Wednesday, January 8, 2014

codesign lies

Just had a case of codesign telling me my app was fine, just for the same app to be rejected by GateKeeper. The spctl tool fortunately was more truthful, but didn't really say where the problem was.

A little sleuthing determined that although I had signed all my frameworks with the Developer ID, two auxiliary executables were signed with my development certificate.

Lesson learned: don't trust codesign, use spctl to verify your binaries.

Thursday, January 2, 2014

Objective-C: TIOBE programming language of the year third time in a row!

Actually: no it isn't, Transact-SQL got the honors. Apart from the obvious question, "Transact-Who?", it really should have been Objetive-C, because Tiobe readjusted the index mid-year in a way that resulted in a drop of 0.5% for the popular languages, which is fine, but without readjusting the historical data! Which is...not...especially if you make judgements based on relative performance.

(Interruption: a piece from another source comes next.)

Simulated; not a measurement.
{"material": "F-43m BeTe(110) on P4/nmm LaOF(100)", "family": "junctions of semiconductors and insulators", "design": {"substrate": "LaOF", "film": "BeTe", "fit": 1}, "method": "One abrupt interface between two stoichiometric slabs in vacuum, at 0 K, with the film strained to the substrate. Indices are on the axes of each space group's standard setting. Each crystal was relaxed beforehand in r²SCAN+rVV10 in VASP. The learned potential PET-MAD ranked its faces and endings, and with D3 chose the arrangement, and but for magnetic metals and some other magnets set the film's thinning and inner displacements and each slab's far face, which DFT holds as they are. r²SCAN+rVV10 in our DFT code (PAW, 480 eV, dipole correction) relaxed up to 6 Å on each side of the interface, and the same atoms of each slab alone, for up to three pairs of endings. The values are those of the pair with the highest work of separation less the cost of its two cuts, which is the potential's less what the bare slabs gain in DFT. Band edges are those of the unstrained bulk crystals in HSE06, plus any spin–orbit shift from r²SCAN in VASP, lined up by the atoms' potentials in each slab's middle, and followed to the interface along any field there.", "check_against_measurements": {"summary": "The valence offsets were compared with published measurements on 103 pairs, whatever face was measured, and the conduction offsets on 40, many of them derived from measured gaps. They were 0.91 and 0.93 eV off (root mean square). Half of the valence offsets were within 0.38 eV, but 19 missed by over 1 eV, and the worst by 3.9 eV. Sorted afterwards, those with a face that is said to be made neutral by a partly filled plane, or with a warning of a field, did no better than predicting no change, and those with a gap of over 6 eV were about 1.2 eV off. The work and the dipole are unchecked. About a fifth of the library was added after this comparison: most of its magnets, ordered alloys and semimetals, every crystal of over 24 atoms, and those with Pr, Nd or a noble gas.", "properties": {"valence offset": {"bar": "missed, with a mean error in a change of 0.92 eV, against a bar of 0.35 and 1.76 for predicting no change", "least_change_taken_as_resolved": "0.95 eV"}, "conduction offset": {"bar": "missed, with a mean error in a change of 0.70 eV, against a bar of 0.35 and 1.42 for predicting no change", "least_change_taken_as_resolved": "0.95 eV"}}}, "known_limit": "Our DFT code often warns that a k-mesh, which is shifted off Γ, lacks the crystal's symmetry. For 107 bulk crystals with that warning, the HSE06 gaps were within 0.1 eV of VASP's. Its effect on the slabs is untested.", "warnings": ["Nothing tests how far the two crystals would react in time, or whether this interface could be grown. Other faces, endings or oxygen contents can give very different values."], "substrate": {"formula": "LaOF", "space_group": "P4/nmm", "lattice_lengths_A": [4.059, 4.059, 5.797], "face": "(100)", "cells_in_the_ending": 1, "outer_planes_before_relaxing": "LaOF, LaOF at 2.0 Å", "on_the_relaxed_bare_face": "each element's outermost atom lies at a depth of 0.0 Å for O, 0.1 Å for F and 0.1 Å for La", "hse06_gap_eV": 6.39, "r2scan_rvv10_gap_without_spin_orbit_coupling_eV": 5.02, "spin_orbit_coupling_included": true, "bare_ionisation_energy_eV": 5.82, "bare_electron_affinity_eV": -0.57}, "film": {"formula": "BeTe", "space_group": "F-43m", "lattice_lengths_A": [5.645, 5.645, 5.645], "face": "(110)", "cells_in_the_ending": 1, "outer_planes_before_relaxing": "BeTe, BeTe at 2.0 Å", "on_the_relaxed_bare_face": "each element's outermost atom lies at a depth of 0.0 Å for Te and 0.6 Å for Be", "note": "The lattice lengths are the unstrained crystal's, and the bare levels the strained film's.", "hse06_gap_eV": 2.38, "r2scan_rvv10_gap_without_spin_orbit_coupling_eV": 2.3, "spin_orbit_coupling_included": true, "bare_ionisation_energy_eV": 5.53, "bare_electron_affinity_eV": 3.15}, "fit": "1 cell of BeTe(110) on 1 of LaOF(100), with [1-10] along [010], in 23.5 Å² and 47 atoms; the film is strained by +2.7% and +1.7% in the plane and −0.9% along its normal", "values": {"valence_offset_eV": 3.16, "conduction_offset_eV": -0.85, "work_of_separation_J_per_m2": 1.69, "shortest_distance_across_A": 1.53, "interface_dipole_eV": 2.86, "alignment": "straddling (type I), with the lower conduction edge in BeTe and the higher valence edge in BeTe"}, "standard_errors": {}, "definitions": {"valence_offset_eV": "The film's valence edge less the substrate's.", "conduction_offset_eV": "The film's conduction edge less the substrate's.", "work_of_separation_J_per_m2": "The energy to part the interface into two relaxed slabs, with the film still strained.", "shortest_distance_across_A": "The shortest distance between an atom of the substrate and one of the film.", "interface_dipole_eV": "How far joining raises the film's levels against the substrate's, from where a common vacuum level puts them."}, "search": ["the learned potential PET-MAD, with D3's dispersion, relaxed 32 placings, and has a work of separation of 1.76 J/m² for this one", "LaOF ends, before relaxing and in one cell of its face, in LaOF, LaOF at 2.0 Å", "BeTe ends, before relaxing and in one cell of its face, in BeTe, BeTe at 2.0 Å"], "other_endings": [], "bonding": "shortest distance across 1.53 Å (Be–O, the film's atom first); contacts within 1.17 times their covalent radii and 0.7 Å of both atoms' shortest: Be–O 4.3 per nm² at 1.53 Å, Te–La 8.5 per nm² at 3.27–3.75 Å", "structure": {"cell_A": [[4.059, 0.0, 0.0], [0.0, 5.797, 0.0], [0.0, 0.0, 50.4]], "symbols": "La O F La O F La O F La O F La O F La O F La O F La O F La O F Be Te Be Te Be Te Be Te Be Te Be Te Be Te Be Te Be Te Be Te", "substrate_atoms": 27, "positions_from_the_learned_potential_A": [[2.03, 1.3, 7.36], [0.0, 0.12, 7.27], [0.01, 2.89, 7.35], [4.06, 4.57, 9.2], [2.03, 0.05, 9.27], [2.03, 2.91, 9.29], [2.03, 1.25, 11.36], [4.06, 5.79, 11.32], [0.0, 2.9, 11.33], [0.0, 4.54, 13.36], [2.03, 0.0, 13.36], [2.03, 2.9, 13.36], [2.03, 1.25, 15.39], [0.0, 0.0, 15.39], [0.0, 2.9, 15.39], [0.0, 4.54, 17.42], [2.03, 0.0, 17.42], [2.03, 2.9, 17.42], [2.03, 1.26, 19.44], [0.0, 5.78, 19.49], [0.0, 2.9, 19.44], [4.06, 4.53, 21.5], [2.03, 0.04, 21.55], [2.03, 2.95, 21.37], [2.03, 1.3, 23.46], [4.06, 5.79, 23.7], [0.0, 2.56, 22.96], [2.02, 2.04, 42.51], [4.05, 0.93, 43.13], [4.05, 5.36, 41.1], [2.02, 3.93, 41.04], [2.02, 2.44, 39.06], [4.05, 1.01, 39.08], [4.05, 5.35, 37.11], [2.02, 3.91, 37.1], [2.02, 2.45, 35.13], [4.05, 1.02, 35.13], [4.05, 5.35, 33.15], [2.02, 3.91, 33.15], [2.02, 2.45, 31.17], [4.05, 1.02, 31.17], [4.05, 5.36, 29.18], [2.02, 3.93, 29.24], [2.03, 2.43, 27.33], [4.05, 1.01, 27.17], [4.06, 5.19, 25.09], [2.03, 3.93, 25.43]], "relaxed_positions_A": [[2.03, 1.3, 7.36], [0.0, 0.12, 7.27], [0.01, 2.89, 7.35], [4.06, 4.57, 9.2], [2.03, 0.05, 9.27], [2.03, 2.91, 9.29], [2.03, 1.25, 11.36], [4.06, 5.79, 11.32], [0.0, 2.9, 11.33], [0.0, 4.54, 13.36], [2.03, 0.0, 13.36], [2.03, 2.9, 13.36], [2.03, 1.25, 15.39], [0.0, 0.0, 15.39], [0.0, 2.9, 15.39], [0.0, 4.54, 17.42], [2.03, 0.0, 17.42], [2.03, 2.9, 17.42], [2.03, 1.27, 19.45], [-0.0, 5.79, 19.47], [-0.0, 2.9, 19.42], [4.06, 4.53, 21.5], [2.03, 0.04, 21.53], [2.03, 2.97, 21.34], [2.03, 1.29, 23.45], [4.06, 5.8, 23.7], [-0.0, 2.54, 22.91], [2.03, 2.04, 42.55], [4.06, 0.93, 43.17], [4.06, 5.36, 41.14], [2.03, 3.93, 41.08], [2.03, 2.44, 39.1], [4.06, 1.01, 39.12], [4.05, 5.35, 37.15], [2.03, 3.92, 37.15], [2.03, 2.46, 35.17], [4.06, 1.02, 35.17], [4.05, 5.35, 33.19], [2.03, 3.92, 33.19], [2.03, 2.46, 31.21], [4.06, 1.02, 31.21], [4.06, 5.36, 29.22], [2.03, 3.93, 29.27], [2.03, 2.44, 27.36], [4.06, 1.02, 27.2], [4.06, 5.17, 25.09], [2.03, 3.9, 25.43]], "largest_force_eV_per_A": 0.014}, "run_times": ["structure search with the learned potential PET-MAD and D3 (47 atoms): 129 s on 16 vCPUs (AMD EPYC).", "r²SCAN+rVV10 potentials and edges of a bulk crystal in our DFT code, 2 runs (2 to 6 atoms): 4 s each on 16 vCPUs (AMD EPYC).", "HSE06 band edges of a bulk crystal in our DFT code, 2 runs (2 to 6 atoms): 6 to 8 s each on 16 vCPUs (AMD EPYC, Intel Xeon).", "r²SCAN+rVV10 relaxation of a slab in our DFT code, 3 runs (20 to 47 atoms): 39 to 132 s each on 16 vCPUs (AMD EPYC, Intel Xeon).", "r²SCAN+rVV10 single point of a slab in our DFT code, 3 runs (20 to 47 atoms): 11 to 50 s each on 16 vCPUs (AMD EPYC, Intel Xeon)."]}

In this case, Transact-SQL beat Objective-C by 0.17%, far less than the roughly 0.5% drop suffered by Objective-C mid-year. So Objective-C would have easily done the hat-trick, but I guess Tiobe didn't want that and rigged the game to make sure it doesn't happen.

Not that it matters...

UPDATE: I contacted Tiobe and they confirmed, both the lack of rebaselining and that Objective-C would likely have won an unprecedented third time in a row.